2. Spenser Confidential
Spenser Confidential is a 2020 American action comedy film, starring Mark Wahlberg in the lead role. On the left poster, you see former US President Barack Hussein Obama II who served as the 44th president of the United States from 2009 to 2017. On the right poster, there is a quote by Cesar Chavez, a civil rights activist, “You are never strong enough that you don’t need help.” On the Cesar Chavez 2014 Day, Obama released an official Presidential Proclamation you on the website of the White House. In it Obama says, “… every job has dignity, every life has value, and everyone — no matter who you are, what you look like, or where you come from — should have the chance to get ahead.” On the prisoner’s uniforms, which is formed of a set of scrubs and a white T-shirt beneath, we see DOC that stands for “Department of Corrections.” The color code used is khaki as it designates low-risk inmates, but you see that, paradoxically it is not the case. Now, Obama is famous for his prison and police reforms, and one of the first he did to aleviate tax-payers and free space for “more violent offenders” was the so-called Early Prison Release program or “Parole.” As the movie starts with the Boston police officer Spenser beating up Captain John Boylan because of seeing the indications of him abusing his wife, it is worthy of mentioning that Obama signed major legislations like the Affordable Care Act,the reauthorization of the Violence Against Women Act, and the Lilly Ledbetter Fair Pay Act, and created in March 2009 the White House Council on Women and Girls (CWG), etc.
3. Coffee and Kareem
Coffee & Kareem is a 2020 American action comedy film, starring Ed Helms, and it is a two-ply indeed as the plot has some confusing logical leaps back and forth.

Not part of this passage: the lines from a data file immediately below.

DFT results

Q: What does transition-state theory on optB88-vdW//r2SCAN+rVV10 give for the reaction EtOH → OEt* + H* (by O-H scission, opening one of the surface's Si-N bonds; EtOH = ethanol) on amorphous Si3N4 with 4.3 NH2 and 4.3 NH per nm² (1.16 nm² cell, gas at 10 Pa) (remark: r2SCAN+rVV10 missed its lab check on sticking probabilities; its edge-sharing tetrahedra may be unusually reactive; one patch of a glass that a learned potential made; the slab has a lower form)?
A: The Arrhenius activation energy Ea with the adsorbed state as initial state, T = 250 °C is 1.22 eV, the log k (base 10, k in s⁻¹) for the surface reaction from the adsorbed state at 250 °C is 0.1, the log10 kr (reverse reaction, kr in s⁻¹) at 250 °C is -1.2 and the log10 of the forward rate per site in s⁻¹ at 250 °C, ignoring the reverse reaction is -4.3.

Q: What does transition-state theory on optB88-vdW//r2SCAN+rVV10 give for the reaction [C2H5O]* + HfI4 → I* + [C2H5O]HfI3 at a full inhibitor layer of ethanol (bound by EtOH + OH* → C2H5O* + H2O; 5.9 per nm²) on amorphous HfO2 film surface with an areal OH density of 6.7/nm² (1.19 nm² cell, gas at 10 Pa) (remark: not checked against measurements; from a constrained structure, not a true saddle; one patch of a glass that a learned potential made; the products lie above the transition state; with estimated vibrations)?
A: The Arrhenius activation energy Ea with the adsorbed state as initial state, T = 250 °C is 0.62 eV, the log k (base 10, k in s⁻¹) for the surface reaction from the adsorbed state at 250 °C is 6.0 and the log10 of the reaction probability per surface collision at 250 °C is -4.1.

Task: estimate the transition-state theory on ωB97M-V//r2SCAN+rVV10 result for the reaction O-H* + Hf(MeCp)2Me2 → O-Hf(MeCp)2Me* + CH4 (Hf(MeCp)2Me2 = dimethylbis(methylcyclopentadienyl)hafnium) at a full inhibitor layer of acetic acid (bound by AcOH + OH* → C2H3O2* + H2O; 3.4 per nm²), less one molecule per cell, on amorphous SiO2 film surface with an areal OH density of 4.1/nm² (1.45 nm² cell, gas at 10 Pa) (remark: not checked against measurements; an unconfirmed saddle; one patch of a glass that a learned potential made; the slab has a lower form; with estimated vibrations).
Answer: Arrhenius activation energy Ea with the adsorbed state as initial state, T = 250 °C 0.71 eV, log k (base 10, k in s⁻¹) for the surface reaction from the adsorbed state at 250 °C 4.4, log10 kr (reverse reaction, kr in s⁻¹) at 250 °C -12.3 and log10 of the reaction probability per surface collision at 250 °C -6.5

Q: What does transition-state theory on rev-vdW-DF2//r2SCAN+rVV10 give for the reaction [C4H9O3P]H* + MoO2Cl2 → [C4H9O3P]MoOCl2(OH)* at a full inhibitor layer of butylphosphonic acid (bound by BuPO3H2 + OH* → PC4H10O3* + H2O; 5.4 per nm²) on amorphous Al2O3 film surface with an areal OH density of 7.2/nm² (1.11 nm² cell, gas at 10 Pa) (remark: not checked against measurements; an unconfirmed saddle; one patch of a glass that a learned potential made; the reference layer relaxed to a lower form; the slab has a lower form; with estimated vibrations)?
A: The Arrhenius activation energy Ea with the adsorbed state as initial state, T = 400 °C is 1.28 eV, the log k (base 10, k in s⁻¹) for the surface reaction from the adsorbed state at 400 °C is 2.8, the log10 kr (reverse reaction, kr in s⁻¹) at 400 °C is 7.0 and the log10 of the forward rate per site in s⁻¹ at 400 °C, ignoring the reverse reaction is -8.2.

Task: estimate the transition-state theory on r2SCAN+rVV10 result for the reaction HfCp(NMe2)3 → C11H22HfN3* + H* (by C-H scission; HfCp(NMe2)3 = (cyclopentadienyl)tris(dimethylamido)hafnium) at a full inhibitor layer of ethanethiol (bound by EtSH → C2H5S* + ½ H2; 6.3 per nm²) on clean Ru(0001) (1.57 nm² cell, gas at 10 Pa) (remark: not checked against measurements; an unconfirmed saddle; with estimated vibrations).
Answer: Arrhenius activation energy Ea with the adsorbed state as initial state, T = 250 °C 2.58 eV, log10 of the pre-exponential factor for the reaction from the adsorbed state in s⁻¹ at 250 °C 8.4, log k (base 10, k in s⁻¹) for the surface reaction from the adsorbed state at 250 °C -16.5 and log10 of the reaction probability per surface collision at 250 °C -29.7

Task: estimate the transition-state theory on r2SCAN+rVV10 result for the reaction [O]* + MoCl5 → Cl* + [O]MoCl4 at a full inhibitor layer of butanoic acid (bound by nPrCOOH → C4H7O* + O* + ½ H2; 4.0 per nm²) on clean W(110) (1.48 nm² cell, gas at 10 Pa) (remark: not checked against measurements; an unconfirmed saddle; with estimated vibrations).
Answer: Arrhenius activation energy Ea with the adsorbed state as initial state, T = 400 °C 0.33 eV, log10 of the pre-exponential factor for the reaction from the adsorbed state in s⁻¹ at 400 °C 13.2, log k (base 10, k in s⁻¹) for the surface reaction from the adsorbed state at 400 °C 10.7 and log10 of the reaction probability per surface collision at 400 °C -6.6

First-principles data

compound	space group	case	functional	remark	result	measured
barium zirconium selenide	Pm-3m	-	DFT-r2SCAN	-	mean atomic volume 29 Å^3/atom	-
ordered ScZn0.75Mg0.25	R-3m	-	BLYP	-	N(E) within ~0.2 eV of E_F 1.055 states/eV per atom	-
TiIn3N4	Pm	-	DFT-HSE06	-	E_form -0.2 eV atom⁻¹	-
Mg2NbPd2Au	I4/mmm	-	DFT-PBEsol	-	polycrystalline longitudinal sound velocity 4.667 km s⁻¹; v_t (polycrystal) 2.492 km s⁻¹; elastic Debye temperature θ_D 329.0 K	-
BaCa	Cmmm	on the lattice of BaSr	DFT-PBEsol	-	ρ(300 K) 59 uOhm cm	-
La2Ni4ZnGe3	P-4m2	-	optB88-vdW	-	N(E) within ~0.2 eV of E_F 0.654 states/eV per atom	-
B12AsP	R3m	-	DFT-r2SCAN	-	lattice thermal conductivity at 300 K, averaged over x, y and z 138.0 W/mK; lattice contribution to the thermal conductivity normal to the c axis at 300 K 142.3 W/mK; κ_ph ∥ c at 300 K 129.5 W/mK; Tr(κ_L)/3 at 300 K with zero isotopic mass variance 150.4 W/mK	-
BiGaO3	Cm	+1% biaxial strain in the (001) plane	AM05	-	mean atomic volume 13 Å^3/atom	-
SrNaN	Cmcm	-	optB88-vdW	-	mean atomic volume 18 Å^3/atom	-
HfSi2GeO8	Cmm2	-	DFT-HSE06	-	mean atomic volume 9 Å^3/atom	-
AlInP2	Cm	-	DFT-r2SCAN	-	mean nearest-neighbour (NN) distance of indium for a coordination number of 4 2.532 angstrom; mean nearest-neighbour (NN) distance of aluminum for a coordination number of 4 2.395 angstrom	-
BeAl2Te3Se	P1	-1.5% uniaxial strain along [100]	DFT (LDA)	-	mean atomic volume 26 Å^3/atom	-
AlAsO4	P3121	+1.5% biaxial strain in the (0001) plane, other dimensions held	r2SCAN+rVV10	-	calculated E_g^dir 4.979 eV	-
KNCO	R3m	-	DFT-HSE06	-	calculated electronic band gap 5.8 eV	-
Cu2MnSiSe4	I-42m	+0.8% biaxial strain in the (001) plane	DFT-PBEsol	without LO-TO splitting	maximum zone-center phonon frequency (no LO-TO splitting) 386 cm⁻¹	-
magnesium hafnate	R3c	-	SevenNet-l3i5 (machine-learned potential)	-	ω_max(Γ) of the simulation cell 724.1 cm⁻¹	-
Zr3MnO	Pm-3m	-3% uniaxial strain along [110]	PBEsol+U	-	N(E) within ~0.2 eV of E_F 0.946 states/eV per atom; spin polarisation in the vicinity of the Fermi level -30.63 %; largest atomic spin magnetic moment 4.277 μB	-
Ni5SbTe2	I4/mmm	-	rVV10	-	lowest zone-center optical phonon frequency (negative if imaginary) 62.52 cm⁻¹	-
Rb2Li2SnO4	C2/m	-	DFT-r2SCAN	-	calculated E_g^dir 3.632 eV	-
AuAl	Pnma	-	vdW-DF	-	lowest zone-center optical phonon frequency (negative if imaginary) 39.62 cm⁻¹	-
ordered Cd0.2Zn0.8Se	R3m	-2.25% biaxial strain in the (0001) plane, other dimensions held	vdW-DF2	-	strain energy 10.24 meV/atom; average in-plane stress (tensile positive) -2.720 GPa	-
InS	Pnnm	-1% biaxial strain in the (100) plane	r2SCAN+rVV10	-	mean atomic volume 24 Å^3/atom	unstrained InS (Pnnm): volume 23.29 Å³/atom (diffraction)
BaZnAgGe2	I-4m2	-	DFT-PBEsol	-	N(E) within ~0.2 eV of E_F 0.293 states/eV per atom; G_Hill 37.09 GPa; Young's modulus (Voigt–Reuss–Hill average) 93.29 GPa; elastic modulus C11 112.9 GPa; elastic modulus C12 33.78 GPa; elastic modulus C13 46.45 GPa	-
MgCdZn4Se2Te4	C222	-	DFT-PBEsol	-	mean atomic volume 28 Å^3/atom	-
BaAgZnIn	R3m	-	DFT-r2SCAN	-	mean atomic volume 28 Å^3/atom	-
Ti4W	I4/m	-	DFT-PBEsol	-	N(E) within ~0.2 eV of E_F 1.592 states/eV per atom; G_Hill 48.36 GPa; Young's modulus (Voigt–Reuss–Hill average) 129.2 GPa; elastic modulus C11 179.0 GPa; elastic modulus C12 105.0 GPa; elastic modulus C13 96.09 GPa	-
CrO	P42/mmc	-	DFT-PBEsol	not the ground state	mean atomic volume 11 Å^3/atom	-
ScAgSe2	P-3m1	-	PET-OMAD-S (machine-learned potential)	-	E_form -1.1 eV atom⁻¹	-
Zr2S4Br3Cl	P1	-	vdW-DF-C09	-	mean atomic volume 25 Å^3/atom	-
BeCd2Te3	P3m1	-1.2% biaxial strain in the (0001) plane	DFT-PBEsol	doubtful	orientationally averaged electronic relative permittivity ε_r,∞ 8.532; orientationally averaged refractive index in the long-wavelength limit 2.921	-
WAl5	R32	-	MACE-MPA-0 (machine-learned potential)	-	lowest zone-center optical phonon frequency (negative if imaginary) 153.3 cm⁻¹	-
Ba2SrCaTa2O9	P-3m1	-	DFT-r2SCAN	doubtful: the cell and its end members may not have kept one structure	mixing enthalpy with respect to P-3m1 Ba3CaTa2O9 and P-3m1 Sr3CaTa2O9 -4.504 meV/atom	-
Computed values

Compound & Symmetry & Theory & Remark & Result \\
\hline
ordered Mg$_2$In$_{2.5}$Ga$_{0.5}$ & P$\bar{1}$ & r²SCAN+rVV10 & - & elongation of the equilibrium crystal shape 1.06; equilibrium morphology flatness 1.03; area fraction of the dominant facet family in the Wulff shape 21 %; Wulff-averaged surface energy 0.638 J m-2; formation energy E$_f$ of 5 nm NPs 0.027 eV/atom; equilibrium morphology sphericity 0.91 \\
MnP-type zirconium monotelluride & Pnma & r²SCAN+rVV10 & - & elongation of the equilibrium crystal shape 1.08; equilibrium morphology flatness 1.012; area fraction of the dominant facet family in the Wulff shape 46 %; Wulff-averaged surface energy 1.02 J m-2; formation energy E$_f$ of 5 nm NPs -0.837 eV/atom; equilibrium morphology sphericity 0.92 \\
Sc$_6$AsS$_3$ & P2$_1$/m & r2SCAN & - & elongation of the equilibrium crystal shape 1; equilibrium morphology flatness 1.01; area fraction of the dominant facet family in the Wulff shape 20 %; Wulff-averaged surface energy 1.011 J m-2; formation energy E$_f$ of 5 nm NPs -1.408 eV/atom; equilibrium morphology sphericity 0.92 \\
Hf$_2$TiO$_6$ & P4$_2$/mnm & r2SCAN & - & elongation of the equilibrium crystal shape 1.48; equilibrium morphology flatness 1; area fraction of the dominant facet family in the Wulff shape 60 %; Wulff-averaged surface energy 1.132 J m-2; formation energy E$_f$ of 5 nm NPs -3.479 eV/atom; equilibrium morphology sphericity 0.88 \\
Na$_2$Sn$_3$I$_8$ & C2/m & r²SCAN+rVV10 & with most of the surface rearranged & elongation of the equilibrium crystal shape 1.044; equilibrium morphology flatness 1.44; area fraction of the dominant facet family in the Wulff shape 21 %; Wulff-averaged surface energy 0.17 J m-2; formation energy E$_f$ of 5 nm NPs -0.730 eV/atom; equilibrium morphology sphericity 0.92 \\
Nb3AsTe3 & P63/m & r2SCAN & - & elongation of the equilibrium crystal shape 1; equilibrium morphology flatness 1.01; area fraction of the dominant facet family in the Wulff shape 78 %; Wulff-averaged surface energy 0.67 J m-2; formation energy E$_f$ of 5 nm NPs -0.504 eV/atom; equilibrium morphology sphericity 0.93 \\
La$_2$Rh$_7$ & R$\bar{3}$m & r2SCAN & - & elongation of the equilibrium crystal shape 1; equilibrium morphology flatness 1.07; area fraction of the dominant facet family in the Wulff shape 18 %; Wulff-averaged surface energy 1.706 J m-2; formation energy E$_f$ of 5 nm NPs -0.246 eV/atom; equilibrium morphology sphericity 0.96 \\
Ti$_2$V$_2$C$_3$ & C2/m & r²SCAN+rVV10 & - & elongation of the equilibrium crystal shape 1.03; equilibrium morphology flatness 1.053; area fraction of the dominant facet family in the Wulff shape 63 %; Wulff-averaged surface energy 2.52 J m-2; formation energy E$_f$ of 5 nm NPs -0.596 eV/atom; equilibrium morphology sphericity 0.84 \\
Mg3MnTe4 & P-4m2 & r²SCAN+rVV10 & - & elongation of the equilibrium crystal shape 1; equilibrium morphology flatness 1.01; area fraction of the dominant facet family in the Wulff shape 66 %; Wulff-averaged surface energy 0.48 J m-2; formation energy E$_f$ of 5 nm NPs -0.773 eV/atom; equilibrium morphology sphericity 0.91 \\
Zr$_3$O & R32 & r²SCAN+rVV10 & - & elongation of the equilibrium crystal shape 1.05; equilibrium morphology flatness 1; Wulff-averaged surface energy 2.10 J m-2; formation energy E$_f$ of 5 nm NPs -1.262 eV/atom; equilibrium morphology sphericity 0.96 \\
Sn5Te7 & C2/m & r²SCAN+rVV10 & with most of the surface rearranged & elongation of the equilibrium crystal shape 1.28; equilibrium morphology flatness 1.24; area fraction of the dominant facet family in the Wulff shape 25 %; Wulff-averaged surface energy 0.324 J m-2; formation energy E$_f$ of 5 nm NPs -0.117 eV/atom; equilibrium morphology sphericity 0.92 \\
Ti$_3$Co$_4$Ga & R$\bar{3}$m & r2SCAN & - & elongation of the equilibrium crystal shape 1; equilibrium morphology flatness 1.02; Wulff-averaged surface energy 2.46 J m-2; formation energy E$_f$ of 5 nm NPs -0.214 eV/atom; equilibrium morphology sphericity 0.95 \\
Pr$_{12}$Ni$_6$Cd & Im$\bar{3}$ & r²SCAN+rVV10 & - & elongation of the equilibrium crystal shape 1; equilibrium morphology flatness 1; Wulff-averaged surface energy 1.13 J m-2; formation energy E$_f$ of 5 nm NPs 0.025 eV/atom; equilibrium morphology sphericity 0.98; relative area of the {100} form in the equilibrium morphology 12.5 % \\
Zr$_3$InS & Cmcm & r²SCAN+rVV10 & - & elongation of the equilibrium crystal shape 1.13; equilibrium morphology flatness 1.027; area fraction of the dominant facet family in the Wulff shape 44 %; Wulff-averaged surface energy 1.61 J m-2; formation energy E$_f$ of 5 nm NPs -0.711 eV/atom; equilibrium morphology sphericity 0.93 \\
Sr$_4$Ti$_4$O$_{11}$ & Amm2 & r2SCAN & with most of the surface rearranged & elongation of the equilibrium crystal shape 1.04; equilibrium morphology flatness 1.069; area fraction of the dominant facet family in the Wulff shape 33 %; Wulff-averaged surface energy 1.13 J m-2; formation energy E$_f$ of 5 nm NPs -3.206 eV/atom; equilibrium morphology sphericity 0.96 \\
Hf$_4$N$_3$ & R3m & r²SCAN+rVV10 & - & elongation of the equilibrium crystal shape 1.08; equilibrium morphology flatness 1; area fraction of the dominant facet family in the Wulff shape 49 %; Wulff-averaged surface energy 2.32 J m-2; formation energy E$_f$ of 5 nm NPs -1.475 eV/atom; equilibrium morphology sphericity 0.93 \\
LiNb$_2$Te$_4$ & P3m1 & r2SCAN & - & elongation of the equilibrium crystal shape 1; area fraction of the dominant facet family in the Wulff shape 90 % \\
Lu$_4$Hf$_3$O$_{12}$ & P$\bar{1}$ & r²SCAN+rVV10 & - & elongation of the equilibrium crystal shape 1.07; equilibrium morphology flatness 1.07; area fraction of the dominant facet family in the Wulff shape 26 %; Wulff-averaged surface energy 1.35 J m-2; formation energy E$_f$ of 5 nm NPs -3.764 eV/atom; equilibrium morphology sphericity 0.859 \\
alpha-pentatantalum trisilicide & - & r2SCAN & - & elongation of the equilibrium crystal shape 1.01; equilibrium morphology flatness 1; area fraction of the dominant facet family in the Wulff shape 44.9 %; Wulff-averaged surface energy 2.54 J m-2; formation energy E$_f$ of 5 nm NPs -0.355 eV/atom; equilibrium morphology sphericity 0.96 \\
Nb$_{10}$C$_7$ & C2/m & r²SCAN+rVV10 & - & elongation of the equilibrium crystal shape 1.06; equilibrium morphology flatness 1.001; area fraction of the dominant facet family in the Wulff shape 50 %; Wulff-averaged surface energy 2.54 J m-2; formation energy E$_f$ of 5 nm NPs -0.348 eV/atom; equilibrium morphology sphericity 0.86 \\
thoreaulite (SnTa$_2$O$_6$) & - & r2SCAN & - & elongation of the equilibrium crystal shape 1.04; equilibrium morphology flatness 1.63; area fraction of the dominant facet family in the Wulff shape 42 %; Wulff-averaged surface energy 0.70 J m-2; formation energy E$_f$ of 5 nm NPs -2.665 eV/atom; equilibrium morphology sphericity 0.861 \\
Ca$_3$Bi$_2$Sb & P6$_3$/mcm & r²SCAN+rVV10 & - & elongation of the equilibrium crystal shape 1; equilibrium morphology flatness 1.05; area fraction of the dominant facet family in the Wulff shape 57 %; Wulff-averaged surface energy 0.63 J m-2; formation energy E$_f$ of 5 nm NPs -0.814 eV/atom; equilibrium morphology sphericity 0.93 \\
MnSiO3 & C2/c & r²SCAN+U & - & elongation of the equilibrium crystal shape 1.256; equilibrium morphology flatness 1.21; area fraction of the dominant facet family in the Wulff shape 52 %; Wulff-averaged surface energy 0.97 J m-2; formation energy E$_f$ of 5 nm NPs -2.610 eV/atom; equilibrium morphology sphericity 0.88 \\
Y4Al2O9 & P21/c & r2SCAN & - & elongation of the equilibrium crystal shape 1.18; equilibrium morphology flatness 1.14; area fraction of the dominant facet family in the Wulff shape 60 %; Wulff-averaged surface energy 1.201 J m-2; formation energy E$_f$ of 5 nm NPs -3.554 eV/atom; equilibrium morphology sphericity 0.86 \\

It follows James Coffee, a bumbling Detroit cop who must rescue his girlfriend and her 12-year-old son from gangsters after the boy witnesses the murder of another cop. At the beginning of the film, we witness an attempted capture of rapper-turned-drug dealer Orlando Johnson led by the lead Detective for the Detroit Metro Police Department Linda Watts. A few stunning details reveal in those few moments that she is the mastermind but the plot is NOT well thought of, and probably most viewers won’t even pay attention: Linda is blonde and beautiful — by stereotype, she’s not very bright, so as she enters a gang’s house on a planned-ahead raid without any protection whatsoever, you think, “yep, she’s stupid.” Then, we see “that look” she gives to Orlando when he escapes from the 2nd floor, and you get it: she’s helping him for whatever reason. Also, his handcuffs allow him to escape later on. This development is so controversial as later it is revealed that she got to a deal with Orlando AFTER he had been detained: so she was stupid or psychologically touched to enter without protection that house … While there are a few times when racial profiling is mentioned, Vanessa, the child’s mother and Linda’s total antagonist in racial terms, is the one who shoots Linda dead during the final stage shooting … In English, we call “Coffee” somebody with a complex name, which suggests it was not the cop’s real name. Also, “going to coffee” in some places is a synonym for “sexual intercourse.” Here, Coffee has a relationship with Vanessa, fact that is emphasized throughout the entire plot.